Hybrid cars have always carried a premium over their conventional fuelled counterparts. The cost of producing and packaging essentially an extra engine and its energy source is expensive.
As technology has evolved into plug-in hybrids and more expensive (but more compact and efficient) lithium ion batteries, it has been difficult to prevent these premiums from escalating.
The extra cost is in the battery capacity that allows the vehicles to run on electric power for much greater distances and at much higher speeds than typical for full hybrid cars.
Perhaps the best example of this is the Volvo V60 Plug-in Hybrid Fleet News has been running on long-term test. Even with the £5,000 plug-in car grant, the car has a substantially higher purchase price (more than £8,000) than the nearest equivalent V60 D5.
The Toyota Prius Plug-in offers improved electric range over the standard Prius, but this also comes at a £3,000 premium with specification on a like-for-like basis.
So fleet operators considering adding plug-in hybrids to their fleets have to be able to make a case that shows they work on costs, with a combination of purchase incentives, perhaps congestion charge discount and the lower running cost of charging compared with refuelling.
Mitsubishi has decided no substantial gains would be made in improving uptake of the technology unless customers were not forced to choose EV capability at a significant price premium.

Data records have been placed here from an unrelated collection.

{"formula": "TlNi2Se2", "sg": "I4/mmm", "xc": "r2SCAN meta-GGA", "number of 6s electrons per thallium atom in filled states": 1.8, "mean energy of the filled thallium 6s states measured from the Fermi level [eV]": -5.61, "number of 6p electrons per thallium atom in filled states": 1.0, "number of 3d electrons per nickel atom in filled states": 8.8, "mean energy of the filled nickel 3d states measured from the Fermi level [eV]": -2.17, "number of 4p electrons per selenium atom in filled states": 4.6}
{"formula": "monoclinic Rb2KNpS4", "sg": "P2/m", "xc": "r2SCAN+rVV10", "magnitude of the spin contribution to the neptunium magnetic moment in the presence of SOC [μB]": 2.20, "magnitude of the spin contribution to the sulfur magnetic moment in the presence of SOC [μB]": 0.10}
{"formula": "Cs2NpBr2Cl4", "sg": "I4/mmm", "xc": "r2SCAN+U", "formation enthalpy [eV/atom]": -2.17}
{"formula": "monoclinic sulfurous dichloride (SOCl2)", "sg": "P21/c", "xc": "r2SCAN+rVV10", "ΔE(VB1–VB2) [eV]": 0.00}
{"formula": "CuNi2Ge4O12", "sg": "P-1", "xc": "r2SCAN+U", "electron density-of-states effective mass [m0]": 10, "conduction band effective density of states Nc at 300 K [cm^-3]": 8.3e+20, "energy separation to the next conduction band of the same spin [eV]": 0.05, "hole mass [m0]": 17, "hole DOS effective mass [m0]": 18, "valence band effective density of states Nv at 300 K [cm^-3]": 1.9e+21}
{"formula": "Rh6PtZn", "sg": "C2/m", "xc": "r2SCAN meta-GGA", "ρλ along the worst axis [×10⁻¹⁶ Ω m²]": 13.4}
{"formula": "orthorhombic Ti6Ir5Cu", "sg": "Cmmm", "xc": "r2SCAN meta-GGA", "main component Vzz of the EFG tensor at Cu [×10²¹ V/m²]": 3.63, "asymmetry parameter of the electric field gradient at Cu": 0.10, "magnitude of CQ(Cu) [MHz]": 19.3, "highest NQR transition frequency for Cu [MHz]": 9.66}
{"formula": "tetragonal LaNiAuSn2", "sg": "P4/nmm", "xc": "r2SCAN meta-GGA", "magnitude of CQ(Ni) [MHz]": 5.11, "highest NQR transition frequency for Ni [MHz]": 2.55}
{"formula": "triclinic barium metasilicate (BaSiO3)", "sg": "P-1", "xc": "r2SCAN meta-GGA", "B0 [GPa]": 66}
{"formula": "hexagonal NdCdGa", "sg": "P-62m", "xc": "r2SCAN meta-GGA", "number of 4p electrons per gallium atom in filled states": 2.8, "mean energy of the filled gallium 4p states measured from the Fermi level [eV]": -1.93}
{"formula": "TiCoNiRh", "sg": "Pmmm", "xc": "r2SCAN meta-GGA", "g(EF) [per eV per atom]": 0.50}
{"formula": "tetragonal TiRh4Zn2Al", "sg": "P4/mmm", "xc": "r2SCAN meta-GGA", "B0 [GPa]": 210}
{"formula": "triclinic RbAg2TiCl8", "sg": "P-1", "xc": "r2SCAN+rVV10", "formation enthalpy [eV/atom]": -1.42}
{"formula": "monoclinic C6H6NNaO3S", "sg": "P21/c", "xc": "r2SCAN+rVV10", "effective mass of electrons in the layer plane [m0]": 2.7, "electron density-of-states effective mass [m0]": 4.2, "conduction band effective density of states Nc at 300 K [cm^-3]": 2.2e+20, "energy of the next conduction band above the lowest one [eV]": 0.18, "hole mass [m0]": 6.3, "in-plane effective mass of holes [m0]": 4.3}
{"formula": "triclinic CsRe3O6F10", "sg": "P-1", "xc": "r2SCAN meta-GGA", "number of 5p electrons per cesium atom in filled states": 6.0, "occupied Cs 5p band center relative to the valence band maximum [eV]": -4.10, "number of 5d electrons per rhenium atom in filled states": 3.7, "occupied Re 5d band center relative to the valence band maximum [eV]": -4.57, "number of 2p electrons per oxygen atom in filled states": 4.4, "occupied O 2p band center relative to the valence band maximum [eV]": -1.90}
{"formula": "monoclinic CH8CuN2O5P2", "sg": "C2/c", "xc": "r2SCAN+rVV10", "C11 [GPa]": 21.5, "C12 [GPa]": 11.7, "C13 [GPa]": 13.3, "C22 [GPa]": 68.3, "C23 [GPa]": 20.5, "C33 [GPa]": 62.7}
{"formula": "orthorhombic MgCoAs", "sg": "Pnma", "xc": "r2SCAN meta-GGA", "Fermi-level DOS projected onto Co 3d orbitals (per eV per Co atom)": 0.91, "Fermi-level DOS projected onto As 4s orbitals (per eV per As atom)": 0.025, "Fermi-level DOS projected onto As 4p orbitals (per eV per As atom)": 0.29}
{"formula": "YZn2Sn2", "sg": "Cmcm", "xc": "r2SCAN meta-GGA", "main component Vzz of the EFG tensor at Y [×10²¹ V/m²]": 0.64, "asymmetry parameter of the electric field gradient at Y": 0.16}
{"formula": "monoclinic TlMo3O8", "sg": "C2/m", "xc": "r2SCAN+U shifted to the HSE06 gap", "calculated excess of the optical onset over the energy gap [eV]": 0.22, "direct absorption onset at α = 10 μm⁻¹ [eV]": 2.69, "α_dir(589 nm) [per μm]": 0.00, "theoretical maximum power conversion efficiency of a 0.5 μm thick solar cell from direct absorption [%]": 11.3}
{"formula": "tetragonal SmBi2O4Br", "sg": "P4/mmm", "xc": "r2SCAN meta-GGA", "electron effective mass in the ab plane [m0]": 0.22, "electron effective mass along the c axis [m0]": 0.52}
{"formula": "tetragonal MgPd9Sn2", "sg": "P4/mmm", "xc": "r2SCAN meta-GGA", "intensity reflection coefficient at 450 nm [%]": 63, "intensity reflection coefficient at 550 nm [%]": 65, "intensity reflection coefficient at 633 nm [%]": 65, "intensity reflection coefficient at 650 nm [%]": 65}
{"formula": "orthorhombic Ti3GeC", "sg": "Cmcm", "xc": "r2SCAN meta-GGA", "remark": "metallic, and in good metals electrons carry most of the heat", "electronic contribution to the thermal conductivity (WF law, PBEsol, 300 K) [W/m-K]": 28, "Pugh ratio (K/G)": 1.58, "P-wave velocity VP [km/s]": 7.50, "S-wave velocity VS [km/s]": 4.39, "Debye-averaged speed of sound [km/s]": 4.87, "θD [K]": 604, "minimum lattice thermal conductivity κ_min [W/m-K]": 1.6}
{"formula": "monoclinic ScCuSi3", "sg": "P2/m", "xc": "r2SCAN meta-GGA", "formation enthalpy [eV/atom]": -0.34}
{"formula": "KTlSiTe2S", "sg": "C2/m", "xc": "r2SCAN+rVV10", "energy above the convex hull [meV per atom]": 10, "E_coh [eV/atom]": 3.39, "density [g/cm^3]": 4.76, "formation energy with SOC [eV/atom]": -0.675}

Task: estimate the r²SCAN result for (111) cleavage through a layer of substitutional Ag on Al sites in cubic Al [#225] (3.63 Ag per nm² or 1 per 4 primitive cells of the plane, neutral cell, cut between atomic planes 2.30 Å apart) (remark: not checked against measurements).
Answer: W_sep(with Ag) − W_sep(pure) per Ag atom for rigid cleavage -0.32 eV, maximum traction under rigid separation 12.2 GPa and relative change in cohesive strength (peak traction) vs. the pure crystal -10.0 %

Task: estimate the optB88-vdW//rev-vdW-DF2 result for the decomposition CH₃CH₂CH₂* → CH₃CHCH₂* + H* over Al-terminated γ-TiAl(110) (remark: not checked against measurements).
Answer: reaction energy relative to isolated adsorbed species, without coadsorbate interactions 0.05 eV

Task: estimate the r²SCAN result for H on O's site in wurtzite BeO [P63mc] (charge +1).
Answer: H self-force constant along the softest principal axis 4.0 eV/Å², H self-force constant in the principal direction of intermediate stiffness 4.4 eV/Å² and on-site IFC of H (stiffest axis) 4.4 eV/Å²

Q: What does ωB97X-D3(BJ) give for gaseous WO2(OH)⁺ (singlet, cation of: hydroxodioxotungsten)?
A: The W partial atomic charge (Hirshfeld) is 1.34 e, the charge from Hirshfeld population analysis on each terminal O bound to the central W is -0.20 e and the sum of Hirshfeld atomic charges over the OH ligand is 0.05 e.

Q: What does transition-state theory on HSE06-D3(BJ)//r2SCAN+rVV10 with a ωB97M-V cluster correction give for the etch step (*O)SiF3 + CHF3(g) → *OCHF2 + SiF4(g) (CHF3 breaking the last Si-O back bond; once the site has reacted with 1 HF) on amorphous SiO₂ surface with 4.1 fluorine atoms per square nanometer (at the Si that starts bonded to F at 1.56, F at 1.57, F at 1.57 and O at 1.61 Å, whose 1.61 Å bond breaks, 1.45 nm² cell) (remark: r2SCAN+rVV10 missed its lab check on barriers; one patch of a glass that a learned potential made; one site of one small amorphous model; the surface is metastable, as it has a lower form)?
A: The log10 of the reaction rate per free site in s⁻¹ from the gas phase at 1 Torr and 25 °C is -40.2, the log10 of the reaction rate per free site in s⁻¹ from the gas phase at 1 Torr and 250 °C is -22.6, the log10 of the reaction rate per free site in s⁻¹ from the gas phase at 1 Torr and 600 °C is -13.1, the log10(k/s⁻¹) for barrier crossing from the adsorbed state at 25 °C is -31.0 and the log10(k/s⁻¹) for barrier crossing from the adsorbed state at 250 °C is -12.6.

Task: estimate the GGA-PBEsol result for wurtzite-type GaN with lutetium substituted on 33.3% of the cation sites (stress-free, one quasi-random Ga32Lu16N48 cell, single domain) (remark: the same calculation in r2SCAN+rVV10 missed its lab check).
Answer: d33 piezoelectric coefficient 14.5 pm/V, d31 piezoelectric coefficient -6.0 pm/V, d15 piezoelectric coefficient -4.1 pm/V and film piezoelectric modulus d33,f under substrate clamping, along c 8.04 pm/V

Q: What does DD-PBE0 on HSE06 geometries give for the Zr vacancy (V_Zr) in monoclinic hafnium zirconium oxide HfZrO₄ [#7] (polar orthorhombic phase, Hf and Zr in alternate (001) planes, charge -3, spin 1/2, about C1 symmetry, nucleus: Zr with 7 O at 2.01 to 2.28 Å, 2.13 Å from the atom with the most spin) (remark: this charge is never the stable one; the isotropic part lacks core polarization)?
A: The Zr-91 spin-dipolar hyperfine constant A_dip (A∥ = A_iso + 2A_dip) is -1.28 MHz.

Task: estimate the r2SCAN+rVV10 result for B-substituted Al₀.₇₅Sc₀.₂₅N in the layered hexagonal phase, kept flat, with B at 8.33% cation-site occupancy (clamped to the wurtzite phase's (0001) plane at +1% biaxial strain, one quasi-random Al32Sc12B4N48 cell).
Answer: average effective coordination number of N 3.3 and average bond distance of N to its bonded neighbors 1.838 Å

Task: estimate the harmonic transition-state theory on r2SCAN+rVV10//rev-vdW-DF2 result for the surface step Mo(CH₂CHCHCH₂)₂* + O* → Mo(CH₂CHCHCH₂)(CH₂CHCCH₂)* + OH* on the (110) face of molybdenum (remark: the same calculation in rev-vdW-DF2 missed its lab check on barriers; the barrier may be far too high, as the path may not begin at the reactant's lowest pose).
Answer: 200 °C forward rate constant per site at unit coverages, log10(k/s⁻¹) -5.7, 300 °C forward rate constant per site at unit coverages, log10(k/s⁻¹) -2.3, 400 °C forward rate constant per site at unit coverages, log10(k/s⁻¹) 0.0 and log10 of the reverse rate coefficient in s⁻¹ per surface site at 300 °C, for unit coverages of the reacting species 4.6

Q: What does HSE give for P on Si's site next to a vacancy of Si in 4H-SiC [P63mc] (4H polytype, charge -1, spin 1, on the hexagonal site of Si and the quasi-cubic site of Si, about Cs symmetry)?
A: The spin population summed over all C atoms is 1.90 electrons, the spin population summed over all P atoms is 0.00 electrons and the spin population summed over all Si atoms is 0.10 electrons.

Task: estimate the LAK ΔSCF on r2SCAN geometries result for a Ga atom (neighbours O at 1.81, 1.83 and 1.85 Å; H at 1.64 Å; nearest metal Ga at 2.99 Å; 1.63 Å from the defect) at an O vacancy holding one H (charge +1; as H on metal; the missing O was bonded to 2 In and 1 Ga; nearest metals Ga at 1.6 Å, In at 2.1 Å, In at 2.9 Å, In at 3.1 Å and Ga at 3.2 Å) in amorphous indium gallium zinc oxide with an atomic ratio of In:Ga:Zn = 4:2:3 (remark: not checked against measurements; a learned potential made the glass; without the cell's charged background, about 0.2 eV higher per unit of positive charge).
Answer: ΔE_B(Ga 2p) with respect to the pristine-film Ga average 0.18 eV

Task: estimate the HSE06 ΔSCF on r2SCAN+rVV10 geometries result for an O atom (bonded to C, and to Si of the surface) of intact adsorbed acetylacetone (enol) on clean Si(100)-p(2×2) surface with asymmetric dimers (coverage 0.85 per nm²) (remark: not checked against measurements; at best metastable, as a reacted form is lower).
Answer: ΔE_B(O 1s) vs. C-bound O in Hacac(g) -0.32 eV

The new Outlander PHEV, with the help of the £5,000 plug-in car grant, does just that. With a P11D value of £33,249, adding the government discount brings the purchase price of a GX3h variant down to £28,249 – the same as the P11D value of the Outlander 2.2DI-D GX3 auto.
Higher grade models (GX4h and GX4hs) have a £1,000 premium over their diesel equivalents, and Mitsubishi says it’s to reflect the addition of the smartphone app (available on iOS or Android) which allows certain functions of the car to be controlled remotely and the ability to set timers for the heating and ventilation.
The big benefit for company car drivers and fleet operators is the 5% BIK tax rate for 2014/15, when most diesel automatic rivals offer between 22% and 32%. This low BIK tax easily offsets the higher P11D value, and also helps keep employers’ National insurance contributions low.
The mains charged range of Outlander PHEV is up to 32.5 miles (the same as the Volvo V60 plug-in hybrid and around double that of the Prius Plug-in), after which a 2.0-litre engine takes over to drive and to charge the battery, giving the car some zero emissions ability from the electric motors at low speed, and assisting the engine as necessary.
The PHEV is a little quicker in the 0-62mph sprint than the diesel Outlander at 11 seconds flat, and keeps other diesel SUV rivals within reach.
It has full-time four-wheel drive whether powered by the electric motors or the engine.
The diesel Outlander was launched in the UK in 2013, and does all the things you would expect of a medium SUV, most of them very well.
The PHEV is almost a match. It loses the third row of seats to accommodate some of the hybrid components, but their positioning low in the chassis helps keep the centre of gravity low, helping the car feel responsive on the road. Minimum luggage space is only a few litres less than in the diesel, and the boot is shallower by a centimetre or two immediately behind the rear seats.
The Outlander PHEV feels quite sophisticated, although in a few places, such as the easily scratched surface of the door arm rests, materials feel a little out of place on a £30,000 car.
While progress is near silent in electric mode, the petrol engine is also unobtrusive when it is finally prompted to fire up, either by a throttle request for a strong acceleration boost or when the plug-in range has been depleted.
As well as providing a relaxing drive on all kinds of roads, we had a brief drive off road, on a slippery field and a loose gravel track. The PHEV performed well in all conditions.
Mitsubishi is describing the Outlander PHEV as a ‘game changer’, and it would be easy to repeat the cliché. But Mitsubishi has delivered the benefits of plug-in hybrid technology in the best all-round package of any vehicle to date, balancing costs, practicality, performance and driver appeal.
More than 10,000 Outlander PHEVs were registered in the Netherlands in 2013, a combination of its undeniable appeal and the strong incentives for ultra-low CO2 cars there.
Mitsubishi thinks it will sell 3,000 Outlander PHEVs a year, with fleets taking the lion’s share, and if the pricing strategy proved more popular than they anticipate, there is the capacity to deliver even more. Not only is it a game changer, it could be the car that puts Mitsubishi back on the fleet map.